The textbook method of cloning is a block-by-block clone performed by Disk Utility. Disk Utility won’t let you clone the active system drive. So you need (3) drives:

1. another Mac or USB flash drive with a bootable copy of macOS.
2. the source drive (your perfectly tuned system drive)
3. the destination drive (which will be erased completely!)

Restart, hold down “option,” and choose #1 as your boot drive. Launch Disk Utility and you’ll see something like this in Mavericks:

…or if you’re on Sierra, something like this:

Choose your drives, hit Restore and follow the prompts. DON’T DO IT BACKWARDS! And note that this will only work if the destination drive is exactly the same size or larger as the source drive. Regardless of the actual used data size, Disk Utility will complain if the total volume size is not equal or larger.

So this brings me to the cowboy method of cloning a hard drive: Instead of (3) drives, you only need (2): source and destination. And not only that, you can be actively booted from the source, and the total volume sizes don’t have to match. Yee-haw!

Apple will tell you this is silly, but if you quit all open applications, and let it run in one shot, it works. But if you save the .sync file and try to run it again as a “refresh” several days later (copying only modified or new files), it will probably fail. When cloning cowboy-style, I always start with a fresh synchronizer and a newly erased destination drive.

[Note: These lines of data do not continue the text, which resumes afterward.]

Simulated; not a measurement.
{"formula": "Nd2BiO2", "space_group": "I4/mmm", "property": "vacancy", "of": {"defect": "Bi vacancy", "charge": 0}, "method": {"name": "r²SCAN supercell, relaxed in a fixed cell", "program": "our DFT code", "known_error": "In 25 pure metals the vacancy's energy was 0.3 eV from the measured one on average and up to 1.1 eV off; no alloy or metallic compound was checked, and of magnetic compounds only two oxides, whose O vacancies were 0.3 and 0.9 eV too high."}, "notes": ["It is in a supercell of 50 atoms that repeats every 9.4 Å.", "Its cell was run without spin, so no moment was looked for.", "The 4f electrons of Nd are held in the core, so their moments are left out, and their number can't change beside a vacancy.", "In the compound the chemical potential of Bi is at most its element's, and wherever it is lower, the vacancy costs less by as much.", "The values leave out spin–orbit coupling.", "The remaining notes are on the crystal's structure and ground state.", "Nd is calculated as trivalent, with its 4f electrons held in the core, so their moment and levels are left out. Its PAW file is pslibrary's, regenerated with an added f projector that was set by agreement with VASP.", "The ground state's values with spin–orbit coupling are our DFT code's without it, plus the changes that VASP finds in r²SCAN, since our DFT code can't add it with our PAW files that hold 4f electrons in the core."], "caution": "Some of these results are doubtful; see the notes after them.", "structure": {"cell": {"a": 4.01, "c": 13.971}, "sites": [["Nd", "4e", 0, 0, 0.3347], ["Bi", "2a", 0, 0, 0], ["O", "4d", 0, 0.5, 0.25]], "relaxed_in": "r²SCAN", "starting_structure": "a calculated one from the Materials Project"}, "values": {"formation_energy_with_its_atom_put_in_its_element_eV": 1.08, "the_same_with_no_atom_moved_eV": 1.55, "element_as": "rhombohedral Bi (space group R-3m)", "change_of_net_moment_without_4f_moments_muB": null}, "ground_state": {"method": "r²SCAN", "program": "our DFT code", "energy_above_hull_meV_per_atom": 0, "magnetic_order_without_4f_moments": "none"}, "notes_on_the_results": {"notes": ["Relaxing moves the nearest atoms: 8 Nd by 0.05 Å outwards; 4 Bi by 0.14 Å inwards; 8 O by 0.04 Å inwards on average.", "One Bi lies 9.0 Å away, about as far as the supercell reaches, yet its bond to one Bi, which is 5.7 Å from the defect, goes from 4.01 to 4.19 Å. So the distortion may be that of the defect and its copies together, and a lone one's may differ. A learned potential (PET-OMat) gave DFT its first guess, and found no other low minimum by pushing the atoms around this vacancy."]}, "run_times": {"this_property": ["The learned potential PET-OMat, relaxations of a supercell with a vacancy (49 atoms, 1 defect position): 24 s on 16 vCPUs (Intel Xeon).", "Our DFT code, r²SCAN relaxation in a fixed cell, 2 runs (18 k-points, 5 steps): 43 s (49 atoms) and 47 s (50 atoms) on 16 vCPUs (Intel Xeon).", "Our DFT code, r²SCAN single point, 4 runs: from 21 s (49 atoms, 18 k-points) to 2.3 min (49 atoms, 144 k-points) on 16 vCPUs (Intel Xeon), summing to 4.8 min.", "Our DFT code, r²SCAN single point (5 atoms, 180 k-points): 8 s on 4 vCPUs (Intel Xeon).", "Together these used 1.8 vCPU-hours.", "Its runs, timed or not, include those on the perfect crystal, but not any shared ones behind its element's energy."]}}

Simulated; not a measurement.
{"formula": "TiNb2S4", "space_group": "C2/m", "property": "band gap", "method": {"name": "HSE06, without phonons or spin–orbit coupling", "program": "dft", "known_error": "In our tests HSE06 left no gap in two magnets that are measured to have one of about 1 eV or more."}, "notes": ["The calculation keeps the crystal's symmetry, so it could miss a gap that needs orbitals or charges to order, or atoms to pair.", "The remaining notes are on the crystal's structure and ground state.", "Without a U, r²SCAN can turn an insulating sulfide or selenide with moments into a metal, as r²SCAN did GaV₄S₈ in our tests, though most such metals had no gap in HSE06 either.", "r²SCAN can give a metal moments that are too large, or that the real one lacks, and can choose the wrong order."], "caution": "Some of these results are doubtful; see the notes after them.", "structure": {"cell": {"a": 13.316, "b": 3.376, "c": 6.053, "beta": 114.77}, "sites": [["Ti", "2a", 0, 0, 0], ["Nb", "4i", 0.259, 0, 0.3183], ["S", "4i", 0.1055, 0, 0.4435], ["S", "4i", 0.3635, 0, 0.0202]], "relaxed_in": "r²SCAN", "starting_structure": "a guess, made by putting other elements into a known structure and scaling its cell"}, "values": {"band_gap_eV": 0.0, "sizes_of_the_largest_moments_within_atomic_spheres_μB": {"Ti": 0.79}}, "ground_state": {"method": "r²SCAN", "program": "dft", "energy_above_hull_meV_per_atom": 33, "band_gap_eV": 0.0, "magnetic_order": "ferromagnetic"}, "notes_on_the_results": {"notes": ["Neither spin has a gap at the Fermi level in HSE06.", "HSE06's state is the lower of two that were found with the d or f orbitals filled differently, by 2 meV per atom."]}, "run_times": {"this_property": ["HSE06 single point with band energies, 2 runs (7 atoms, 135 k-points, bands at 12 k-points, spin-polarised): 38 to 68 s each on 16 vCPUs (AMD EPYC).", "PBEsol+U single point, 2 runs (7 atoms, 36 k-points, spin-polarised): 8 to 10 s each on 4 vCPUs (AMD EPYC).", "PBEsol+U search for the lowest filling of the orbitals (7 atoms, 36 k-points, spin-polarised, light settings): 95 s on 4 vCPUs (AMD EPYC).", "Together these used 36 vCPU-minutes."]}}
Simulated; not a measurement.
{"formula": "Cs2KPaF8", "space_group": "I-4m2", "property": "spin–orbit splittings at the band edges", "method": {"name": "r²SCAN with spin–orbit coupling", "program": "dft", "known_error": "In our tests on 11 semiconductors with no atom heavier than tellurium, r²SCAN's split-off energies were typically 5% under the measured ones (in Carrier and Wei, arXiv:cond-mat/0403409), while its gaps are usually too narrow, and its spin splittings have had only one test against measurement (Sakano et al., arXiv:1205.3005)."}, "notes": ["The bands, and so the gap, were made self-consistent with spin–orbit coupling, with no atom moved.", "Coordinates of k are in the reciprocal axes of the conventional cell.", "The remaining notes are on the crystal's structure and ground state.", "Few compounds of Pa have been made, so a missing competing phase is likelier than usual.", "Where empty 5f levels set the gap, that in r²SCAN can be far narrower than a hybrid functional's, and we haven't tested it against measurement.", "With spin–orbit coupling a gap in r²SCAN is usually too narrow, so it needn't be nearer the real one than the gap without."], "values": {"r²SCAN_gap_without_the_coupling_eV": 5.06, "r²SCAN_gap_with_the_coupling_eV": 4.83, "valence_top_at": "zone-boundary point k = (0.5, 0.5, 0)", "conduction_bottom_at": "zone-boundary point k = (0.5, 0, 0.5)", "valence_spin_splitting_meV": 0, "valence_spin_splitting_coefficient_α_eV_Å": "under 0.05", "conduction_spin_splitting_meV": 0, "conduction_spin_splitting_coefficient_α_eV_Å": "under 0.05"}, "structure": {"cell": {"a": 6.439, "c": 12.001}, "sites": [["Cs", "2a", 0, 0, 0], ["Cs", "2c", 0, 0.5, 0.25], ["K", "2b", 0, 0, 0.5], ["Pa", "2d", 0, 0.5, 0.75], ["F", "16j", 0.194, 0.2965, 0.6432]], "relaxed_in": "r²SCAN", "starting_structure": "a calculated one from the Alexandria database"}, "ground_state": {"method": "r²SCAN", "program": "dft", "energy_above_hull_meV_per_atom": 20, "magnetic_order": "none"}, "notes_on_the_results": {"notes": ["Without the coupling, neither edge is a threefold level that lies clear of the other bands, so no split-off energy is given.", "Spins at the valence edge: the band's two branches lie within 1 meV of each other. Near the zone-boundary point k = (0.5, 0.5, 0) they have no splitting that is linear in k, or one with a coefficient under 0.05 eV Å. The fit gives about 0.021, which is too small to be resolved here.", "Spins at the conduction edge: the band's two branches lie within 1 meV of each other. Near the zone-boundary point k = (0.5, 0, 0.5) they have no splitting that is linear in k, or one with a coefficient under 0.05 eV Å. The fit gives about 0.007, which is too small to be resolved here."]}, "run_times": {"this_property": ["r²SCAN+SOC single point with band energies (12 atoms, 36 k-points, with a search for the band edges over many further k-points): 22 s on 16 vCPUs (Intel Xeon)."]}}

And now the fine print: iTunes authorization won’t clone (but Apple Music will). Change the Share name as soon as possible so the network doesn’t freak-out when it sees two identical machines on the LAN. Dropbox and Google Drive will need some love, but will ultimately make it through unscathed. Serial number authorizations may have to be re-entered. iLok authorizations are totally unaffected. Time Machine might freak-out, turn it off as soon as you’re done to be safe.